Diamonds Versus Pennies – Nuclear Fission Versus Chemical Combustion
An good friend just sent me a letter (yes, it was digital, but not your typical “email”) that included mention of a topic important to both of us, but somewhat difficult to explain. Ted mentioned that most nuclear advocates do not spend enough time talking about the important difference in ultimate capability between a raw power source that produces 200 Million electron volts (MeV) for each reaction versus a raw power sourcel that in the best of circumstances produces a few electron volts (eV) per reaction.
In a numerically challenged world, where even very competent people get mixed up between their “m’s”, “b’s”, and “t’s” (millions, billions and trillions) it can be hard to provide a focused, coherent argument for why that 200 MeV to a few eV relationship is terribly important. I like taking on hard challenges, but you will have to click the link below to read more.
My newest attempt is “diamonds to pennies”, but not just any diamonds.
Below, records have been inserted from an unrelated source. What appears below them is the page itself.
{"formula": "C (graphite, approximate average value, 277 K)", "source": "lab-measured", "density [g/cm³]": 2.3}
{"formula": "Al2O3 (300 K)", "source": "lab-measured", "density [g/cm³]": 3.982}
{"formula": "Al2O3 (R-3c, corundum, from lattice parameters, 298 K)", "source": "lab-measured", "density [g/cm³]": 3.987}
{"formula": "Ta (P42/mnm, β)", "source": "lab-measured", "density [g/cm³]": 16.326}
{"formula": "BiF5 (I4/m, tetragonal)", "source": "lab-measured", "density [g/cm³]": 5.4}
{"formula": "NaBa3Mn4Si6O19(OH)3 (Pnma, strakhovite)", "source": "lab-measured", "density [g/cm³]": 3.86}
{"formula": "Tl (Im-3m, β, bcc, high-temperature phase, actual measurement temperature unclear)", "source": "lab-measured", "density [g/cm³]": 11.75}
{"formula": "Mo2C (hexagonal, theoretical (fully dense))", "source": "lab-measured", "density [g/cm³]": 9.12}
{"formula": "SiO2 (P6422, β-quartz)", "source": "lab-measured", "density [g/cm³]": 2.53}
{"formula": "Al2O3 (R-3c, powder, α, X-ray density)", "source": "lab-measured", "density [g/cm³]": 3.987}
{"formula": "Mn2AsO4(OH) (eveite, specific gravity of mineral)", "source": "lab-measured", "density [g/cm³]": 3.76}
{"formula": "Ge6Li11 (Cmcm, X-ray density)", "source": "lab-measured", "density [g/cm³]": 2.97}
{"formula": "Nd2S3 (cubic)", "source": "lab-measured", "density [g/cm³]": 5.38}
{"formula": "Cu2Al2(AsO4)2(OH)4(H2O) (luetheite)", "source": "lab-measured", "density [g/cm³]": 4.28}
{"formula": "(Na2O)(Al2O3)5.33 (R-3m, β''-Al2O3, 298 K)", "source": "lab-measured", "density [g/cm³]": 3.26}
{"formula": "NH4MgPO4(H2O)6 (Pmn21, struvite, calculated X-ray density)", "source": "lab-measured", "density [g/cm³]": 1.706}
{"formula": "Cd (293 K)", "source": "lab-measured", "density [g/cm³]": 8.63}
{"formula": "BeO (fibre, from specific gravity)", "source": "lab-measured", "density [g/cm³]": 3}
{"formula": "Gd2C3 (body-centred cubic)", "source": "lab-measured", "density [g/cm³]": 8.024}
{"formula": "Ca2Al2.16Fe0.84Si3O12(OH) (P21/m, epidote)", "source": "lab-measured", "density [g/cm³]": 3.465}
{"formula": "K2Nb1.88Ti0.10Zr0.02Si4O13.88F0.12 (P4bm, rippite, calculated from X-ray cell)", "source": "lab-measured", "density [g/cm³]": 3.198}
{"formula": "Pd0.603Ag0.397", "source": "lab-measured", "density [g/cm³]": 11.3}
{"formula": "SiS", "source": "lab-measured", "density [g/cm³]": 1.85}
{"formula": "Pb5(VO4)3Cl (P63/m, vanadinite)", "source": "lab-measured", "density [g/cm³]": 7.1}
{"formula": "Al2O3 (hexagonal, 298 K)", "source": "lab-measured", "density [g/cm³]": 3.99}
{"formula": "(NPCl2)6 (293 K)", "source": "lab-measured", "density [g/cm³]": 1.96}
{"formula": "Pr (α, dhcp, 293 K)", "source": "lab-measured", "density [g/cm³]": 6.77}
{"formula": "Pb (solid at melting point, 600 K)", "source": "lab-measured", "density [g/cm³]": 11}
{"formula": "Sb (rhombohedral, 293 K)", "source": "lab-measured", "density [g/cm³]": 6.71}
{"formula": "Fe3O4 (magnetite, specific gravity of mineral, rounded)", "source": "lab-measured", "density [g/cm³]": 5}
{"formula": "Cl (α, orthorhombic, 113 K)", "source": "lab-measured", "density [g/cm³]": 2.03}
{"formula": "U3O8 (orthorhombic, empirical density)", "source": "lab-measured", "density [g/cm³]": 8.34}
The band gap of MgEr2S4 is around 2.38 eV. Another example is Tl3Bi3(PS4)4, with a band gap of 1.88 eV.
| formula | birefringence, measured |
|---|---|
| HgGa2S4 (I-4, defect chalcopyrite, approximate) | 0.06 |
| SiO2 (P42/mnm, at 589 nm, stishovite, uniaxial positive) | 0.027 |
| LiNaCO3 (triclinic, approximate) | 0.13 |
| YVO4 (at 589 nm, positive uniaxial) | 0.23 |
| CaMn4Si5O15 (rhodonite) | 0.013 |
| CaSO4 (at 589 nm, anhydrite) | 0.04 |
| SiO2 (cristobalite, tetragonal) | 0.005 |
| DyFeO3 (Pnma, at 633 nm, orthorhombic perovskite) | 0.034 |
| TiO2 (P42/mnm, at 589 nm, rutile) | 0.28 |
| CaB2Si2O8 (at 589 nm, danburite) | 0.007 |
| Ca(OH)2 (portlandite, optically negative) | 0.029 |
| Ca5(PO4)3Cl (chlorapatite) | 0.001 |
| Al2O3 (R-3c, corundum, average value for the natural mineral) | 0.0085 |
| SiO2 (at 589 nm, β-quartz) | 0.0066 |
| Al2O3 (corundum, colourless sapphire gemstone) | 0.008 |
| Co(NH3)6Cl3 (at 589 nm) | 0.006 |
| FeCO3 (R-3c, at 589 nm, siderite) | 0.24 |
| CaCO3 (R-3c, at 1000 nm, calcite) | 0.16 |
| KAlSi3O8 (orthoclase, average value for the natural mineral) | 0.005 |
| Li2B4O7 (at 1014 nm) | 0.055 |
| MnBe(PO4)(OH) (at 589 nm, väyrynenite) | 0.026 |
| ZrSiO4 (zircon, normal (not metamict) type) | 0.058 |
| Na2Al2Si3O10(H2O)2 (at 589 nm, natrolite) | 0.012 |
| MgAl2(SO4)4(H2O)22 (at 589 nm, pickeringite) | 0.007 |
| Ca2MgSi2O7 (åkermanite) | 0.008 |
| Na2Ca2(Al2Si3O10)3(H2O)8 (C2, mesolite) | 0.001 |
| MoS2 | 2.3 |
| Be3Al2Si6O18 (at 589 nm, beryl, synthetic emerald, approximate value) | 0.003 |
| PbZn(VO4)(OH) (descloizite) | 0.17 |
| Ca6Si6O17(OH)2 (at 589 nm, xonotlite) | 0.01 |
| Al2O3 (R-3c, at 589 nm, corundum, sapphire gem) | 0.008 |
| CaSiO3 (at 589 nm, wollastonite, gamma minus alpha, wollastonite and parawollastonite alike) | 0.015 |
Task: give the experimental result for Te (hexagonal, 300 K).
Answer: band gap 0.35 eV

Q: What band gap has been measured for Nb2O5 (film, approximate value)?
A: 3.3 eV.

Q: What band gap has been measured for CuNiO2 (film, sol-gel film on p-Si)?
A: 2.4 eV.

Task: give the experimental result for CdP2.
Answer: band gap 2.02 eV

Another example is Lu0.5Pr0.5VO4, with a gap of about 3.21 eV. GdV₂BiO₈'s gap is 2.6 eV. U₂Co₃Si₅ is a metal, with no gap. UN is metallic, so its gap is 0 eV.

Table 3. Band gap of some solids
Material	E_g (eV)
ScCuCa0.05O2	3.93
Cu2MgSn3S8	1.65
Cu1.97Zn0.98Ge0.09Si0.93Se4	2.04
CuAl0.5Ga0.5Se2	2.21
CuTaN2	1.5
Cu0.68Ag0.3InTe2	0.9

HgEuSnS₄
Gap: 2.14 eV

HgSO₄
Gap: 4.13 eV

Hg₃Te₂Cl₂
Gap: 2.63 eV

K₂Hg₃Sn₂S₈
Gap: 2.4 eV

Hg₅In₂Te₈
Gap: 0.7 eV

RbHg
Gap: 0 eV

Cd₄HgTe₅
Gap: 1.05 eV

BaHgSe₂
Gap: 1.56 eV

Hg₃Te₂I₂
Gap: 1.93 eV

Hg₃AsSe₄I
Gap: 2.13 eV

Experiment gives CaSO4 (anhydrite, isotropic polycrystal average) a transverse speed of sound of 3.37 km/s.
Experiment gives KAl3Si3O10(OH)2 (muscovite, displacement along [001], along [110]) a transverse speed of sound of 2.16 km/s.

Laboratory data

Pd (cF4, for Pd-Pd, 298 K) | measured | bond length 2.751 Å
FeI2 (CdI2 type, for Fe-I) | measured | bond length 2.88 Å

Some typical values of the band gap are 0 eV for Ag5Cd8, 4.77 eV for K2Cd(SeO3)2, 3.59 eV for cadmium telluromolybdate (CdMoTeO6) and 1.99 eV for ZnCd2Se3.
composition & method & linear thermal expansion coefficient [10⁻⁶/K] \\
\hline
Ag (Fm-3m, 298 K) & experiment & 18.9 \\
RbTiOPO4 (Pna21, along a, 305 K) & experiment & 9.44 \\
Yb0.3Co4Sb12 (Im-3, doped, filled skutterudite, 300 to 800 K) & experiment & 10.5 \\
LiYF4 (I41/a, along c, 300 K) & experiment & 8 \\
Co0.9Zn0.1O (Fm-3m, 298 K) & experiment & 12.6 \\
Lu2O3 (Ia-3, 295 K) & experiment & 5.5 \\
Zr2Co0.365Ni0.635 (I4/mcm, along c, 303 to 573 K) & experiment & 2 \\
Na0.98Fe0.5Co0.5O2 (R-3m, along c, 300 K) & experiment & 13.7 \\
The valence and conduction bands of Gd2SO2 are separated by 4.6 eV. $E_g$(Gd3Ga3Al2O12) = 5.96 eV. LaGdCuO4 has a band gap of around 1.8 eV. With a band gap of 2.41 eV, Gd4GaSbS9 is a semiconductor. Gadolinium(III) oxide (Gd2O3) has a 5.3 eV band gap. For GdBrH2, $E_g$ = 2.66 eV. For In0.14Ga0.86Sb, the band gap is approximately 0.55 eV. For Ga2Mo2C, the band gap is zero. Cadmium thiogallate is characterized by a band gap of 3.44 eV. Take the band gap of Ca5Ga2Sb6 to be around 0.43 eV.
For Co(SbO3)2, the band gap is approximately 1.82 eV. What is the band gap of CoLa3? It has none, as it is a metal. Going from CoTa2O6 to LiCoPO4, the band gap rises from 3.22 eV to 4.6 eV. The band gap of CoTa3S6 is 0 eV, as it is metallic. CoLu3 is a metallic conductor, and has no band gap. For CeCoIn5, the band gap is zero. CeCoSi has no band gap: it is a metal. LaCo9Si4 is a metal, with no band gap. CoB has a band gap of 0 eV. It is a metal.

formula	unit cell (measured)
PrAg2In (Fm-3m, Cu2MnAl type)	a = 7.075 Å
Ga2S3 (α, monoclinic)	a = 12.637 Å, b = 6.41 Å, c = 7.03 Å
CaMgSi2O6 (diopside (clinopyroxene))	a = 9.7 Å, b = 8.9 Å, c = 5.3 Å
Pb4(S2O3)O2(OH)2 (sidpietersite, triclinic)	b = 6.502 Å
Sn (I41/amd, beta (white tin), average of several determinations, 298 K)	a = 5.832 Å, c = 3.182 Å
Tl2Pt5S6	a = 6.971 Å, b = 6.941 Å, c = 11.088 Å
Ca5Cl(PO4)3 (P63/m, H5_7 type)	a = 9.57 Å, c = 6.81 Å
Cu2.5Ta4O12 (Pm-3, polycrystal, A-site-deficient perovskite, cubic, rapidly cooled from 1025 C, oxygen content 12+delta)	a = 7.527 Å
Tl2Ba2CaCu2O8 (Tl-2212)	a = 3.87 Å, c = 29.3 Å
CeFe4As12 (Im-3, filled skutterudite)	a = 8.296 Å
MnPd (P4/mmm, CuAuI type, face-centred tetragonal cell, 298 K)	a = 4.07 Å, c = 3.58 Å
CoAsS (F1 type)	a = 5.56 Å
Sr(Co0.5W0.5)O3 (tetragonal)	a = 7.89 Å, c = 7.98 Å
SiC (P63mc, 2H)	c = 5.031 Å
MnF3 (powder, monoclinic, VF3 type, 291 K)	a = 8.904 Å, b = 5.037 Å, c = 13.448 Å
Ca4La3Ce3(SiO4)6(OH)2 (P63/m, apatite)	a = 9.52 Å, c = 7.01 Å
HoVO3 (orthorhombic)	a = 5.276 Å, b = 5.592 Å, c = 7.576 Å
Mg2TiO4	a = 8.42 Å
Cu0.706Zn0.294 (polycrystal, 30 wt% Zn, after ECAP 2 passes)	a = 3.676 Å
AsPd3 (DO_e)	a = 9.986 Å, c = 4.83 Å
Tb2S3 (α)	a = 7.303 Å, b = 15.2 Å, c = 3.901 Å
Ni6GeS2 (nuwaite, tetragonal)	a = 3.65 Å
(PbS)1.12VS2 (monoclinic misfit layer, VS2 sublattice)	c = 23.948 Å
Al22Fe3Ti8 (Pm-3m)	a = 3.944 Å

Experimental results

Experiments find that GaAs (at 1150 nm, main component) has a Pockels coefficient of 1.43 pm/V.
Experiment gives Pb0.88La0.12(Zr0.4Ti0.6)0.97O3 (ceramic, r_c) a Pockels coefficient of 120 pm/V.
Experiments find that Ba2NaNb5O15 (at 633 nm, r51, clamped (high frequency)) has a Pockels coefficient of 88 pm/V.
Experiment gives CdGa2S4 (at 500 nm, r13, unclamped) a Pockels coefficient of 0.37 pm/V.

Imagine going into a very nice jewelry store with a rather impressive budgetary limit of $20,000 to buy a “rock” for the gift of a lifetime or to have a readily transportable value store just in case of a world-wide hyper inflationary period.
(Not that such an event is even remotely possible.)
If you compare the value of that diamond to the value of the penny that fell out of your pocket while you were sitting on the couch, you would find that the diamond contained 2 million times as much monetary value as the penny, even though both objects might have about the same weight.
That is roughly the same comparison that one can make between the energy value of nuclear fission versus the energy value of chemical combustion – as long as you want to give chemical combustion a huge, hidden advantage of ignoring more than 2/3 of the input raw material.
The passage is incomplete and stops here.